Firstly, there was the somewhat surreal picture of a nearly empty chamber with most MPs choosing to join via video link. The platform of choice was Zoom, a platform which has become infamous for its serious security issues and questionable handling of data. So, it’s good to see the decision making at the top is maintaining its own high standards.

The net result was a chance to play Through the Keyhole into the homes of MPs demonstrating varying degrees of taste. There were lots of bookshelves, fine art, or in some cases no decoration whatsoever.

It also meant that the chamber had an eerie, quiet feel to it, almost like a court room. It was a natural environment for the former director of public prosecution and left Dominic Raab playing the lamb to the slaughter.

And slaughter it very much turned out to be. He was quiet, he was understated and much less aggressive than you might usually expect a leader of the opposition to be, especially when he had so much material at its disposal. The Government came into this PMQs on target to have Europe’s highest death rate and facing questions over their failure to reply to emails from companies desperate to provide the NHS with protective equipment.

Raab might have been expecting a barrage. What he got instead was a performance which was forensic but lethal. He hit the Government time and time again, over their failure to provide an accurate figure for deaths to their failure to ramp up testing and the rising scandal of care home deaths. Raab had no answers and Starmer made sure people knew it.

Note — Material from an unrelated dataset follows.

[HSE06] β-Si₃N₄, substitutional Ir on the Si site (Ir_Si): distance from the Ir atom to its nearest neighbour, N (charge -3) = 1.84 Å, displacement of the Ir atom from the lattice site (charge -3) = 0.90 Å, distance from the Ir atom to its nearest neighbour, N (charge -4) = 1.93 Å, displacement of the Ir atom from the lattice site (charge -4) = 0.87 Å, distance from the Ir atom to its nearest neighbour, N (charge -5) = 2.04 Å, displacement of the Ir atom from the lattice site (charge -5) = 0.84 Å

“I’m disappointed we don’t have a number for social care workers [who have died] and I put the first secretary on notice that I’ll ask the same question again next week and hopefully we can have a better answer,” said Starmer.

The quiet format was a world a way from the usual spectacle and robbed the Conservatives of their biggest weapon: drowning out any questions with jeers. It was tailor made to Starmer’s precise and analytical style and forced Raab to come back with detail and substance which, for a man who was surprised by the existence of Calais, was always going to be a struggle.